# Task
According to the excerpt on Bain's pro-European militancy and alternative activism, what was the theme of the 2-day meeting in Romainmôtier, Switzerland, in the summer of 1991?

** Opening Excerpt provided block **

Pro-European militancy[edit]

In the summer of 1991, Bain led a group of young European enthusiasts from different European Union (EU) Member States during a 2-day meeting in Romainmôtier, Switzerland on the theme "An EU Constitution". The same year he initiated a process in the Budapest University of Economic Sciences (Currently Corvinus University of Budapest) that led to the attribution of a Doctorate Honoris Causa (see Honorary degree) to the President of the EU Commission Jacques Delors (attributed in 1994). He is a member of the UK European Movement and the French Mouvement Européen. He has taken part in the UK Liberal Democrats Brussels Chapter, and has been a close friend of UK Deputy Prime Minister Nick Clegg during his European years. In 1993, as shadow director projects for Fidesz, in the Hungarian Ministry of Interior, he revised the firstly refused Hungarian application for the EU. His draft was approved by both the EU Parliament and the EU Commission, paving the way for an accession to the EU for Hungary in the first round of enlargement of the EU. At the same time, Bain has been a public opinion maker in Hungary, with a series of articles published in the Budapest Sun,[1][2][3] and the Budapest Week.[4][5] He has held several postings with the European Commission, including as a diplomat in New Delhi, India.

Alternative activism[edit]

Bain's alternative action started after seeing the film "Gandhi" in Madrid at the age of 18. He had a Basque companion, and befriended the Basque cause. In the early eighties he took part in the Aberri Eguna nationalist demonstrations, in despite of serious deterrence by the Spanish Guardia Civil. His basque friends used to call him "la naranja" (because of his orange hair), from which his nickname emerged. He subsequently went to Kreuzberg, Berlin, the heart of alternative Germany. This is where he got a first sight of the Wall, and a first taste for the underground exchanges between the East and the West.

Bain was militant in the French Lycée system, and as délégué sat on two school boards (Conseils d'établissement). In 1988, Bain took the French Ministry of Education to court for discrimination on the ground of nationality after his refusal to take the CAPES (secondary school teachers' exam). He won his case in 1992 under European law,[6] opening the secondary school exams to foreign European nationals in France and several other countries of the EU.

** Closing Excerpt provided block **
** Opening Excerpted records block **

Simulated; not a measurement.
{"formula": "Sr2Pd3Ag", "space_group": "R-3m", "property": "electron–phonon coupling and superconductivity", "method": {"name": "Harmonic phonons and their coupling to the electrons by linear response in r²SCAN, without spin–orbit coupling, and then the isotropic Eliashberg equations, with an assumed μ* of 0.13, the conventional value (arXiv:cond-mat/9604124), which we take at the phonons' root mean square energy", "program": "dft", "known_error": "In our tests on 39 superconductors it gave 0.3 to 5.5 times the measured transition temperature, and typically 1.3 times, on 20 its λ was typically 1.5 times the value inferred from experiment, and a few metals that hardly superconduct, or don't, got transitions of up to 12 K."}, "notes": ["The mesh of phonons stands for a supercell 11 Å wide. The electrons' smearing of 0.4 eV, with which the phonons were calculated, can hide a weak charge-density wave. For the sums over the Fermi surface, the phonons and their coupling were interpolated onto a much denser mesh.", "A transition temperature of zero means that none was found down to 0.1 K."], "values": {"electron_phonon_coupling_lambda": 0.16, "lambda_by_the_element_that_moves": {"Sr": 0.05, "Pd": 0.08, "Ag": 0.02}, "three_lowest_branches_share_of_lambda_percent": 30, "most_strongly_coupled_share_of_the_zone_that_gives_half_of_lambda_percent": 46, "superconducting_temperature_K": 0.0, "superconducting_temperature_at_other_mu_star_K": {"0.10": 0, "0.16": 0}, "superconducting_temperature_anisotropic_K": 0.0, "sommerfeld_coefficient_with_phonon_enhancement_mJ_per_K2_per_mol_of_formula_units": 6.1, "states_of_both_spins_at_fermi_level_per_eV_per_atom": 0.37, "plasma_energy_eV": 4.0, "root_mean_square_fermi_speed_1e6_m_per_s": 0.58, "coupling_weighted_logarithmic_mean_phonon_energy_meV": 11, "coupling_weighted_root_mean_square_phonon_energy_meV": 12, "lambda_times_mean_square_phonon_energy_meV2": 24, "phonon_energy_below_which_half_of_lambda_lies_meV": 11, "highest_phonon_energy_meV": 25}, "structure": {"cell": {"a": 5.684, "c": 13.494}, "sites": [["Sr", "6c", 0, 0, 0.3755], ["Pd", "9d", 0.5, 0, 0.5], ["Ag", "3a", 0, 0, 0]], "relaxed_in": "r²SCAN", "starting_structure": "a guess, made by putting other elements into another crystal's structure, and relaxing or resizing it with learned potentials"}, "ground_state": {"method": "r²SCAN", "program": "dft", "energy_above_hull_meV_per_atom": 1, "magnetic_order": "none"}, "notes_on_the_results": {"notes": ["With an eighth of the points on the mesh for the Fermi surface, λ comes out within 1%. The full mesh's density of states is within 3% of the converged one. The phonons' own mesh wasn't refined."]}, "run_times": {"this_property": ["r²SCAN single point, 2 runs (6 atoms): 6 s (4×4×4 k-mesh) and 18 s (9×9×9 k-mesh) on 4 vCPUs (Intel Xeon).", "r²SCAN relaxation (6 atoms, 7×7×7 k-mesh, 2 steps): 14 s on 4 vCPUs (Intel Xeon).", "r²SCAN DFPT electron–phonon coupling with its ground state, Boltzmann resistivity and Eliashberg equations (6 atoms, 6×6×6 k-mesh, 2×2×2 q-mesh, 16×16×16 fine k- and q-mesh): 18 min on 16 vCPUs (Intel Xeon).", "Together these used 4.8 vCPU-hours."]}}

** Closing Excerpted records block **
** Opening Excerpted records block **

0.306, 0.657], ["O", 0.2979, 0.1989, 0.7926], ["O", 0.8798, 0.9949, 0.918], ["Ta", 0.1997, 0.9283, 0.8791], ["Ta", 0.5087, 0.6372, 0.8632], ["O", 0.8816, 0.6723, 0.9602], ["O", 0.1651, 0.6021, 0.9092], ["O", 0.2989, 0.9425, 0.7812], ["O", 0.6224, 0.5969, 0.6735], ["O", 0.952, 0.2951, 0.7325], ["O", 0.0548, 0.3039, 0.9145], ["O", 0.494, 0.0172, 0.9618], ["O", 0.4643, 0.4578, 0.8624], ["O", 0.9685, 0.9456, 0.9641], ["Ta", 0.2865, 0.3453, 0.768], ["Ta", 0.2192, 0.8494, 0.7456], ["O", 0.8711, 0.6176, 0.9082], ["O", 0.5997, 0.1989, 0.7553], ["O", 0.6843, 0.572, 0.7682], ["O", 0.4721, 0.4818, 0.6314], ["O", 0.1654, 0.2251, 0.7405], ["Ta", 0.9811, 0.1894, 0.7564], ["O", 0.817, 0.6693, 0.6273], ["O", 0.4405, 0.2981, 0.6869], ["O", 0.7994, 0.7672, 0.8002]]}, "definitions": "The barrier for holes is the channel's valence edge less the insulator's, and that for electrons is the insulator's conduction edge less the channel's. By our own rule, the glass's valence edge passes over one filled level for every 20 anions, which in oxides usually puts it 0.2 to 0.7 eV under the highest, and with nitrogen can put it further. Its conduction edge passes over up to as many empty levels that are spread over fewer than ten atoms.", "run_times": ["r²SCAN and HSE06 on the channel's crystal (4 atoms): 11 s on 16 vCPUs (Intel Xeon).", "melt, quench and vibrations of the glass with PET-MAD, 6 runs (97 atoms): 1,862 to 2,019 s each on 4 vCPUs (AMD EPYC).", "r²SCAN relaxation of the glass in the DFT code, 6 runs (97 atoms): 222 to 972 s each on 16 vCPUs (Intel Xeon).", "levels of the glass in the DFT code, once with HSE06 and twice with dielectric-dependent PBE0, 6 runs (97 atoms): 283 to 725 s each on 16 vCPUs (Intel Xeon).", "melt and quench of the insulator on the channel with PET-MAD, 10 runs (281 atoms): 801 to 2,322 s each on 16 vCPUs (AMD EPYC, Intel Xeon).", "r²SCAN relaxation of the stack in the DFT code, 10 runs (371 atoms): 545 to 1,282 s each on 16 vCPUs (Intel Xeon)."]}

** Closing Excerpted records block **
** Opening Excerpted records block **

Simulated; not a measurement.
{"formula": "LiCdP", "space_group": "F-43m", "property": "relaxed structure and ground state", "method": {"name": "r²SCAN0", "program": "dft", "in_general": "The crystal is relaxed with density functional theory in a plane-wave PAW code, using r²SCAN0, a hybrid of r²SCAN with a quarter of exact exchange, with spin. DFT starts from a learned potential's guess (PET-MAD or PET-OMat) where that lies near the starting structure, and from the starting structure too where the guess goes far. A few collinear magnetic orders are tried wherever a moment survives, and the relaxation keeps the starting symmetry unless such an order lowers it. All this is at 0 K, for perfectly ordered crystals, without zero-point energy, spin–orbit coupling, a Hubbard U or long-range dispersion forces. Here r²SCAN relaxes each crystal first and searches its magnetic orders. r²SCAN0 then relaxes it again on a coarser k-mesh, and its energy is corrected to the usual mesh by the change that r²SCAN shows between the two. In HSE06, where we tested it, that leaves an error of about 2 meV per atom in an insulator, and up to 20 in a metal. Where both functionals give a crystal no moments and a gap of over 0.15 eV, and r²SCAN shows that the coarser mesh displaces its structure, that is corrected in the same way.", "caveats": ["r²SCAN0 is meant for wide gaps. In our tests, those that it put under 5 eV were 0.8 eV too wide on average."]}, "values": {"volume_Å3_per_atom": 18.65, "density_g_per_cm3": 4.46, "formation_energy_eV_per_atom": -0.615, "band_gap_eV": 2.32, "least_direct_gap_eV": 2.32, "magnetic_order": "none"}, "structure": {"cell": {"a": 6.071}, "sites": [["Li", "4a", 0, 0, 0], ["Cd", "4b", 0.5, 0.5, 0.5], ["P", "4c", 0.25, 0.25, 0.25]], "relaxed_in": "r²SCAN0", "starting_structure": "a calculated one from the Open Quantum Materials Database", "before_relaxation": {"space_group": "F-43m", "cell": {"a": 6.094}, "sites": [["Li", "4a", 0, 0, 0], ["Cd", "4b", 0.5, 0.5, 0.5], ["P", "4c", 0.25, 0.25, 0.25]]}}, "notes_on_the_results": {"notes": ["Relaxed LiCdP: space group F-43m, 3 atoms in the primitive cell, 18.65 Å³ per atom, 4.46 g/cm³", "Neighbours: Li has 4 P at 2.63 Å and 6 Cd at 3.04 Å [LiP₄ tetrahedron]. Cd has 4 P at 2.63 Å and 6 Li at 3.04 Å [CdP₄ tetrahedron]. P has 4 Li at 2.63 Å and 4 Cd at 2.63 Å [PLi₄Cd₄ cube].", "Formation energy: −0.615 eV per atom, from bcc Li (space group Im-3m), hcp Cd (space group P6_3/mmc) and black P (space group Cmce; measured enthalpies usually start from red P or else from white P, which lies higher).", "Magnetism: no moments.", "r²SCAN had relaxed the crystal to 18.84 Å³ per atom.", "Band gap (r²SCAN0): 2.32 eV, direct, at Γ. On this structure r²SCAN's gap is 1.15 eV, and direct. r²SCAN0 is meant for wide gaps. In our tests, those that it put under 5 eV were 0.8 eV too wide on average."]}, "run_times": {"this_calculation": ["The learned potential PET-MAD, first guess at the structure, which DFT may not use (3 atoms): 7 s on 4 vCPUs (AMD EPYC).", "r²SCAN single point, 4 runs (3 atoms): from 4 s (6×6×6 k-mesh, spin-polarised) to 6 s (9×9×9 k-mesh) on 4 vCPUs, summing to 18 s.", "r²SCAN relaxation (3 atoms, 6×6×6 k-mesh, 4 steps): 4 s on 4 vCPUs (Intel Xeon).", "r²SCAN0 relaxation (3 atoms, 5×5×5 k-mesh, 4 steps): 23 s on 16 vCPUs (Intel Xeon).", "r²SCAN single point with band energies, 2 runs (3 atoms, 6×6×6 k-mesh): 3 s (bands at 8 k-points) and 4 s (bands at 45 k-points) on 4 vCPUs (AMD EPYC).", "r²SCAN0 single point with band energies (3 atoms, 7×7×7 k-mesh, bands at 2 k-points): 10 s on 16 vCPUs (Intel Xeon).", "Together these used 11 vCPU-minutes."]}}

** Closing Excerpted records block **

# Task solution
"An EU Constitution"